But there is the additional compliation of lisp implementations that
don't compile to native code, but rather to an intermediate byte-code
for a virtual machine.
In such an implementation I would expect DISASSEMBLE to show the byte
code and not assembler.
--
Thomas A. Russ, USC/Information Sciences Institute
Thomas A. Russ wrote:
> D Herring <········@at.tentpost.dot.com> writes:
>
>> Francogrex wrote:
>>> I'm trying to understand how disassemble works. Here is a test in 2
>>> implementations:
>> ...
>>> Does this mean that if I take any of the code above and use a
>>> microsoft assembler I would be able to make a standalone program from
>>> this function (or anyone in CL)?
>> Not directly
>> - disassemble doesn't have to respect any external assembler's syntax
>> - it doesn't show the environment (libraries in memory, stack,
>> registers, etc.) required to successfully call the code
>>
>> But the general premise (that you see the raw assembly) should be
>> true.
>
> But there is the additional compilation of lisp implementations that
> don't compile to native code, but rather to an intermediate byte-code
> for a virtual machine.

(Exercise instructions):
1) In the thread on Lisp's DISASSEMBLE, what does Thomas A. Russ expect DISASSEMBLE to show in an implementation that compiles to byte code for a virtual machine?
2) Which parts of the environment needed to call the code does the thread on Lisp's DISASSEMBLE say disassemble doesn't show? List every one it names.

(Listed entries):
Computed values

Q: What does DFT (r2SCAN) give for NaCP (#9)?
A: The maximum zone-centre vibrational frequency of the computational cell is 1244 cm-1.

Q: What does PET-MAD-S 1.6+D3(BJ) (machine-learned potential) give for SrOBr (#12) (under 3 GPa pressure)?
A: The lowest ω_opt(Γ) (< 0 if imaginary) is 84.12 cm-1.

Task: estimate the WC result for TiAuGa (F-43m).
Answer: average electron effective mass 0.70 m_0

Task: estimate the HSE12s result for HfTaGa (#129).
Answer: calculated band gap 0.00 eV

Task: estimate the DFT-PBEsol result for MgSc2Sn (P4/mmm).
Answer: volume 21.6 Å³ per atom

Task: estimate the DFT-PBEsol result for Cu2Au2Ag (#15) (remark: without LO-TO splitting).
Answer: highest optical phonon frequency at Γ 212 cm-1

Q: What does TPSS give for ThNF (#166) (+1.5% equibiaxial strain in (0001))?
A: The calculated minimum direct band gap is 2.303 eV.
In the lab, unstrained ThNF (R-3m) shows a band gap of 3.0 eV (approximate experimental value).

Task: estimate the PET-MAD-S 1.6 (machine-learned potential) result for Cd6S2Te3Se (#8).
Answer: lowest ω_opt(Γ) (< 0 if imaginary) 25.33 cm-1

Q: What does hybrid DFT (HSE06) give for Ir3PtSn8 (#221) (remark: doubtful)?
A: The D(E) averaged from about 0.4 eV below to about 0.4 eV above EF is 0.260 states/eV per atom.

Task: estimate the DD-PBE0 result for Ra2ZnF6 (#164).
Answer: calculated band gap 10.16 eV

Q: What does DFT-PBEsol give for ordered Ga0.75Al0.25As0.25Sb0.25P0.5 (#25)?
A: The isotropic aggregate VP is 5.322 km/s, the S-wave velocity of the polycrystalline material is 3.061 km/s and the Debye temperature derived from elastic moduli is 357.4 K.

Task: estimate the SevenNet-l3i5 (machine-learned potential) result for Zr2Fe2Al (#12).
Answer: volume 16.3 Å³ per atom

Q: What does PET-OMat-S (machine-learned potential) give for ZrWC (P-62m)?
A: The VRH shear modulus G is 98.31 GPa, the Young's modulus (Voigt–Reuss–Hill average) is 258.1 GPa, the elastic stiffness constant C11 is 327.5 GPa, the elastic stiffness constant C12 is 192.7 GPa, the elastic stiffness constant C13 is 162.5 GPa and the elastic stiffness constant C33 is 378.8 GPa.

Q: What does DFT (LDA) give for Y3InO (#221)?
A: The D(E) averaged from about 0.4 eV below to about 0.4 eV above EF is 0.557 states/eV per atom.

Task: estimate the optB88-vdW result for ordered CeMnSi0.25Ge0.75 (#107) (under 20 GPa pressure).
Answer: D(E) averaged from about 0.4 eV below to about 0.4 eV above EF 1.722 states/eV per atom

Task: estimate the rVV10 result for NiPtAl2 (#123) (uniaxially strained by -1.6% along [001]).
Answer: lowest ω_opt(Γ) (< 0 if imaginary) 101.8 cm-1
{"formula": "MgHg2Zn2S5", "sg": "I-4m2", "xc": "PET-MAD-S 1.6 (machine-learned potential)", "ΔEf [eV per atom]": -0.8}
{"formula": "Al₂Pt", "sg": "I4/mcm", "xc": "GGA-PBEsol", "ΔEf [eV per atom]": -0.7, "experiment": "Al2Pt (Fm-3m): formation enthalpy -252 kJ/mol (quoted from the de Boer and Pretorius compilations)"}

Calculated properties

ditungsten boride (W2B) (space group I4/mcm, #140), (101) face, t_film = 9.0 Å; DFT (r2SCAN); work function Φ 4.34 eV
Mg-La-Y compound MgLa2Y (space group C2/m, #12), (100) face, t_film = 13.1 Å; HISS; work function Φ 3.02 eV
BaPt4Si4 (space group I4/m), (001) surface, 6.9 Å film; optB88-vdW; work function Φ 4.26 eV
Co-Sn compound Co8Sn (space group I4/mmm, #139), (100) face, t_film = 11.3 Å; hybrid DFT (HSE06) (remark: doubtful: the run may have ended in a false, metastable or unconverged electronic or spin state); work function Φ 4.27 eV
Zr3RhPd2Al3 (space group P-62m), (10-10) surface, 18.5 Å film; DFT (r2SCAN); work function Φ 3.71 eV
Sc-Cu-Ga compound Sc2CuGa2 (space group P4/mbm, #127), (100) face, t_film = 12.9 Å; hybrid DFT (HSE06); work function Φ 3.36 eV
lanthanum platinum antimonide LaPt3Sb (space group I4mm, #107), (100) face, t_film = 12.5 Å; DFT (PBEsol); work function Φ 3.82 eV
Ti-V-Mn compound Ti2V2Mn (space group I4/mmm, #139), (110) face, t_film = 6.4 Å; r2SCAN+rVV10 (remark: doubtful); work function Φ 4.57 eV
Mg-Au-In compound Mg4Au2In (space group R-3m, #166), (10-11) face, t_film = 11.9 Å; HISS; work function Φ 3.76 eV
zirconium tantalum nitride Zr4TaN4 (space group I4/m, #87), (001) face, t_film = 6.9 Å; hybrid DFT (HSE06); work function Φ 2.97 eV
Nb-Co-Ag compound Nb2Co3Ag (space group Ama2, #40), (010) face, t_film = 12.4 Å; vdW-DF-cx; work function Φ 3.69 eV
AgBrCl (space group Cm, #8), sheet, 3-layer-thick film; rVV10 (remark: doubtful); work function Φ 6.48 eV
Mg-Y-Al compound MgYAl4 (space group Immm, #71), (100) face, t_film = 4.5 Å; DFT (r2SCAN); work function Φ 4.18 eV
La-Pd-Ag compound La4Pd2Ag5 (space group P2/m, #10), (100) face, t_film = 22.1 Å; r2SCAN+SOC; work function Φ 3.45 eV
Fe-Co compound Fe3Co4, (001) film, thickness ≈ 10 Å, indexed as {100} in the underlying cubic cell, Mn substituted for the outermost Co; HISS; work function Φ 3.49 eV
Hf3TiIn (space group Cmcm), (001) surface, 4.4 Å film; GAM; work function Φ 3.62 eV
nickel iodide NiI3 (space group R-3, #148), sheet, 1-layer; rVV10; work function Φ 5.65 eV
Ti-V compound TiV5 (space group Cmmm, #65), (100) face, t_film = 8.6 Å; TM; work function Φ 4.85 eV
B2 SmTl(110), t_film = 5.5 Å; PBEsol+SOC; work function Φ 3.03 eV
Ir-Co compound IrCo (space group R-3m, #166), (10-11) face, t_film = 9.1 Å; DFT (PBEsol) (remark: doubtful: this method may have relaxed the cell to another structure than the given one); work function Φ 5.20 eV
calcium scandium selenide CaScSe2 (space group P4/nmm, #129), (100) face, t_film = 7.9 Å; vdW-DF-cx; work function Φ 2.48 eV
palladium gold telluride Pd8Au2Te (space group C2/m, #12), (100) face, t_film = 20.6 Å; MGGAC; work function Φ 5.02 eV
Hf-Pt-Pd compound Hf2Pt3Pd, (110) film, ca. 7 Å thick; hybrid DFT (HSE06); work function Φ 4.37 eV
Y3Ag2Al (space group P-3m1), (10-10) surface, 4.4 Å film; DFT (r2SCAN); work function Φ 3.00 eV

[rev-vdW-DF2] solid Mo(C4H6)(C5H5)(allyl) (C4H6 has SMILES C=CC=C), molecular crystal, space group P21/c, 4 formula units per primitive cell: mean Mo-C bond length = 2.308 Å, shortest intermolecular C-H contact = 2.63 Å, shortest intermolecular H-H contact = 2.19 Å, shortest intermolecular C-C contact = 3.45 Å
[rev-vdW-DF2] solid Mo(C6H9)(C5H5)(CO)2 (C6H9 has SMILES C1=CCCC[CH-]1), molecular crystal, space group P21/c, 4 formula units per primitive cell, hypothetical packing copied from the Cr analogue: mean Mo-C bond length = 2.264 Å, shortest intermolecular C-H contact = 2.59 Å, shortest intermolecular O-H contact = 2.41 Å, shortest intermolecular H-H contact = 2.27 Å, shortest intermolecular Mo-C contact = 4.31 Å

formula  symmetry  functional  atomic volume [Å3/atom]
ordered Cs$_{0.5}$K$_{0.5}$NaTe  Pmma, orthorhombic  PBEsol  36.8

First-principles data

With HSE12s, we obtain for InAl₆N₇ (R3m) (+1% [0001] uniaxial strain) a calculated E_g of 2.52 eV. Calculations on Pb₂TiF₈ (C2/m) with HSE06 yield a calculated E_g of 4.42 eV. Calculations on B2PAs (P-4m2) with LDA yield a calculated E_g of 0.95 eV. Calculations on AlLa2 (P4/mmm) (on the lattice of MgLa2) with LDA yield a calculated E_g of 0.00 eV.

formula	space group	system	functional	computed band gap [eV]
SnGeC2	Cm	-	HSE06@PBE	2.81
lead metaniobate (PbNb2O6)	R3	ε_biax = +0.5% in the (0001) plane	PBEsol	2.68
Li2CaGeO4	I-42m	-1.5% biaxial strain in the (001) plane	PBEsol	4.34
Lu4Ti3O12	R-3	-	rev-vdW-DF2	2.66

(Answers for the exercise):
1) The byte code, not assembler.

2) Libraries in memory, the stack, and registers.